A singular matrix is one in which there is no unique solution to $B$. This can happen when the search hits a region with zero slope over some of the parameters. A slope of zero indicates that changing the parameter does not affect the cost function's value. Not all linear methods can handle this situation, in fact most cannot. Nearly singular systems are a also problem and some solvers are more sensitive than others.
Dense solvers tend to be very robust and typically have built in support to minimize overflow. There are many tools that dense solvers can use to mitigate singular and nearly singular systems. For example, they can dynamically change the order in which they decompose the matrix by pivoting (e.g. LUP and QRP). Methods exist which can even decompose and solve singular systems, (e.g. QRP and SVD). Default solvers in DDogleg attempt to strike a balance between speed and robustness. Thus the default will be Choleksy or QR, but if a request for a robust solver is made then QRP might be used instead. See Table \ref{results:initial_region} for a fairly dramatic example of how changing the solver can improve performance.
Sparse solvers are another story. While by no means new, they are a younger field and orders of magnitude more complex to implement. An example of this is Cholesky decomposition. A minimal dense implementation can be done in around 10 lines of code. A direct sparse equivalent is measured in hundreds of lines of code. Automatic scaling is often omitted in the sparse case making sparse solvers more prone to overflow. Pivoting is difficult for sparse systems because the decomposed structure needs to be known in advance. For the reasons just mentioned, when dealing with large sparse systems, more emphasis is placed on massaging data prior to applying a linear solver.
Fortunately, for a user of DDogleg, almost all of this complexity is hidden from you. For advanced users there is still the option to choose the solver. Potentially enabling you to solve otherwise unsolvable singular/degenerate systems. Any of the solvers in Efficicient Java Matrix Library (EJML) \cite{ejml2018} can be used in DDogleg. Solvers from other libraries can be used too, if you wrap them in the appropriate interface.
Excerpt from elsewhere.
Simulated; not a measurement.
{"formula": "Y2Si2O7", "space_group": "P2_1/c", "property": "point defect", "of": {"defect": "As on Si's site"}, "method": {"name": "r²SCAN supercell at one k-point, searched from several starting structures in PBEsol, corrected for its size, and set against HSE06's band edges", "program": "VASP 6.6.1, with our DFT code for the band edges and the permittivity, and pydefect 0.10.1 for the correction", "known_error": "Twenty donors' levels were 0.15 eV from measured ones on average, but the seven deeper than 0.1 eV were 0.4 off and the worst 1.4; formation energies were 0.5 eV off for Schottky and Frenkel pairs, nearly all in halides, and a like calculation of neutral oxygen vacancies was 0.8 eV off."}, "notes": ["Charges from +1 to −3 were calculated, in a supercell of 88 atoms whose images lie 10.4 Å apart. There, at one mean-value k-point, away from Γ, VASP relaxed 18 defect structures with PBEsol, and then, with r²SCAN, the best at each charge that the defect held. A relaxation stops, often at its first step in the second functional, once it is predicted to gain under 4 meV more in the first or 8 meV in the second, and that gain is counted. One that runs out of steps may have up to 50 meV left. The size correction (after Kumagai and Oba) uses a static permittivity of 8.5 to 10.3 by axis.", "The remaining notes are on the crystal's structure and ground state.", "The gap in r²SCAN is typically 20 to 30% too narrow, by our tests."], "caution": "Some of these results are doubtful; see the notes after them.", "values": {"host_band_gap_eV": 6.73, "stable_charges": [1, -1, -3], "transition_levels": [{"charges": "+1/-1", "above_valence_band_eV": 3.79, "below_conduction_band_eV": 2.94}, {"charges": "-1/-3", "above_valence_band_eV": 5.78, "below_conduction_band_eV": 0.95}], "formation_energy_with_fermi_level_at_valence_band_top_eV": {"+1": -2.2, "0": 1.94, "-1": 5.38, "-2": 11.68, "-3": 16.93}, "formation_energy_with_fermi_level_in_mid_gap_eV": 1.16, "growth_for_these_energies": {"favours_the_defect": "most", "chemical_potentials_from_elements_at_0_K_eV": {"As": 0.0, "Si": -4.7}, "in_equilibrium_with": ["elemental As", "solid Y₂SiO₅ from the Materials Project", "solid YAsO₄ from the Materials Project"]}, "capture_of_a_carrier": {"charge_before": -1, "captures": "hole", "zero_phonon_line_eV": 3.44, "relaxation_energy_eV": 1.57, "mean_phonon_energy_meV": 61, "huang_rhys_factor": 25.8, "classical_barrier_to_nonradiative_capture_eV": 0.56, "emission_peak_if_radiative_eV": 1.87, "emission_width_at_300_K_eV": 0.8}}, "structure": {"cell": {"a": 4.701, "b": 10.852, "c": 5.595, "beta": 96.09}, "sites": [["Y", "4e", 0.388, 0.1507, 0.5927], ["Si", "4e", 0.1405, 0.6118, 0.3566], ["O", "2a", 0, 0, 0], ["O", "4e", 0.1178, 0.2019, 0.2512], ["O", "4e", 0.2946, 0.5513, 0.135], ["O", "4e", 0.3771, 0.6823, 0.5399]], "relaxed_in": "r²SCAN", "starting_structure": "a calculated one from the Materials Project"}, "ground_state": {"method": "r²SCAN", "program": "our DFT code", "energy_above_hull_meV_per_atom": 0, "magnetic_order": "none"}, "notes_on_the_results": {"notes": ["Aligned by the mean electrostatic potential, HSE06's valence-band top lies 0.81 eV below r²SCAN's, and its conduction-band bottom 0.30 eV above r²SCAN's, whose gap is 5.61 eV with the supercell's settings. Unless it is said below, a deep level stays put while those edges move, so its depth changes by that edge's shift.", "The level (+1/−1) takes more than one electron at once (negative U), and there the charge 0 lies 0.35 eV higher. The level (−1/−3) takes more than one electron at once (negative U), and there the charge −2 lies 0.53 eV higher.", "At a charge of +1, it has 4 O at 1.68 to 1.70 Å, where Si had 4 O at 1.63 Å. At a charge of −1, it has 4 O at 1.79 to 2.02 Å, where Si had 4 O at 1.63 Å, and lies 0.4 Å off the site, and one O atom has moved 1.1 Å off its site. At a charge of −3, it has 2 O at 1.81 to 1.87 Å, where Si had 4 O at 1.63 Å (of which 2 O are now 3.08 to 3.13 Å away), and lies 1.2 Å off the site, and one O atom has moved 1.7 Å away from the defect's site.", "At a charge of −1 the defect can capture a hole from the valence-band top, which frees 3.44 eV. The atoms then move, by 3.5 amu^½ Å in mass-weighted distance, and give 1.57 eV to phonons, so the emission peaks at 1.87 eV. Of that relaxation, 0.38 eV is the correction for the cell's size, mostly for the ions' polarisation beyond it. The motion and its forces are only those within the cell. By the forces that set off that motion, the phonons' mean energy is 61 meV, and so the Huang–Rhys factor is 26. That makes the band 0.73 eV wide at half its height in the cold, and 0.80 eV at 300 K. The two states' parabolas cross 0.56 eV up, which is the classical barrier to capture without light. Any error in HSE06's gap passes into these energies. This capture is at the level (0/−1), 3.44 eV above the valence-band top and 3.29 eV below the conduction-band bottom. That isn't among the levels above, since the state at a charge of 0 misses being stable by 0.35 eV where it comes nearest. In that state, with one unpaired electron and 80% of the atoms' spin on one As and two O, it has 4 O at 1.73 to 1.90 Å, where Si had 4 O at 1.63 Å, and one O atom has moved 0.9 Å off its site. Stiff modes rule the phonons' mean energy, so the Huang–Rhys factor is a lower bound. The hole is taken from its band's edge, though by this method it first traps itself in this crystal, by 0.80 eV, which would lower the zero-phonon line by as much. In our tests in GaN, this method's emission peaks were 0.15 to 0.9 eV too low.", "O₂ is taken as no richer than at 1000 K and 1 bar, and all else is at 0 K. With the Fermi level less than 2.20 eV above the valence-band top, or less than 1.35 eV below the conduction-band bottom, its energy is below zero, so it would form until it had pushed the Fermi level back.", "Only the nearest neighbours are listed, so longer bonds may be left out. HSE06 often makes so wide a gap too narrow, by a few tenths of an eV or, in the widest, by over 2 eV, so levels may lie further from one edge or both than is given, and one just inside the true gap may be missed. The edges' error also passes into the formation energies of charged states, and of those with a shallow or localised carrier.", "Another form of this crystal is 1 meV per atom lower, so this one may be unstable to a distortion that this supercell can't hold."]}, "run_times": {"this_property": ["Our DFT code, r²SCAN single point (22 atoms, 40 k-points): 12 s on 4 vCPUs (Intel Xeon 6975P-C).", "Our DFT code, HSE06 single point with band energies (22 atoms, 20 k-points, bands at 3 k-points): 71 s on 16 vCPUs (AMD EPYC).", "Our DFT code, r²SCAN single point with band energies (22 atoms, 72 k-points, bands at 4 k-points): 15 s on 4 vCPUs (AMD EPYC).", "Our DFT code, r²SCAN DFPT Γ-point phonons, permittivity and Born charges with their ground state (22 atoms, 40 k-points, further k-points of its own for the field's response): 2.4 min on 4 vCPUs (Intel Xeon 6975P-C).", "pydefect, finite-size charge corrections, 20 runs: 2 to 4 s each on 4 vCPUs, summing to 59 s.", "Its runs, timed or not, include those on the perfect crystal, and any on an element, but not those behind its hull of competing phases."]}}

If you wish to learn more about the computational side of linear algebra then ``Fundamentals of Matrix Computations'' \cite{watkins2010} and ``Direct Methods for Sparse Linear Systems'' \cite{davis2006} are recommended for dense and sparse systems, respectively.
\section{Unconstrained Minimization}
\begin{table}[h]
\centering
\caption{\label{definitions:UM}Definitions and API for Unconstrained Minimization}
\begin{tabular}{cl}
\textit{FunctionNtoS} & Interface for function $f(x)$ \\
\textit{FunctionNtoN} & Interface for gradient $g(x)$ \\
& Can be computed numerically \\
\textit{UnconstrainedMinimization} & Interface for unconstrained minimization
\end{tabular}
\end{table}
\begin{table}[h]
\caption{\label{summary:UM}Summary of Unconstrained Minimization Methods.}
\centering
\begin{tabular}{lcccccc}
Method & Iteration & Convergence & Singular & Negative-Definite & Dense & Sparse \\[1ex]
\hline
Quasi-Newton BFGS & $O(N^2)$ & Super Linear & Yes & Yes & Yes & \rule{0pt}{2.6ex} \\
Trust Region BFGS Cauchy & $O(N^2)$ & Linear & Yes & Yes & Yes & Yes \\
Trust Region BFGS Dogleg & $O(N^2)$ & Super Linear & [1] & [1] & Yes & Yes \\[1ex]
\hline
\multicolumn{6}{l}{
\begin{minipage}{0.6\textwidth}
\centering
\vspace{2mm}
\begin{itemize}[leftmargin=*]
\item \emph{Iteration}: Runtime complexity of update step. $N$ is number of parameters.
\item \emph{Convergence}: how fast it converged.
\item \emph{Singular}: indicates that it can process singular systems.
\item \emph{Negative-Definite}: indicate that it can process negative definite systems
\item \emph{Dense} and \emph{Sparse}: indicate that dense and/or sparse matrices can be processed.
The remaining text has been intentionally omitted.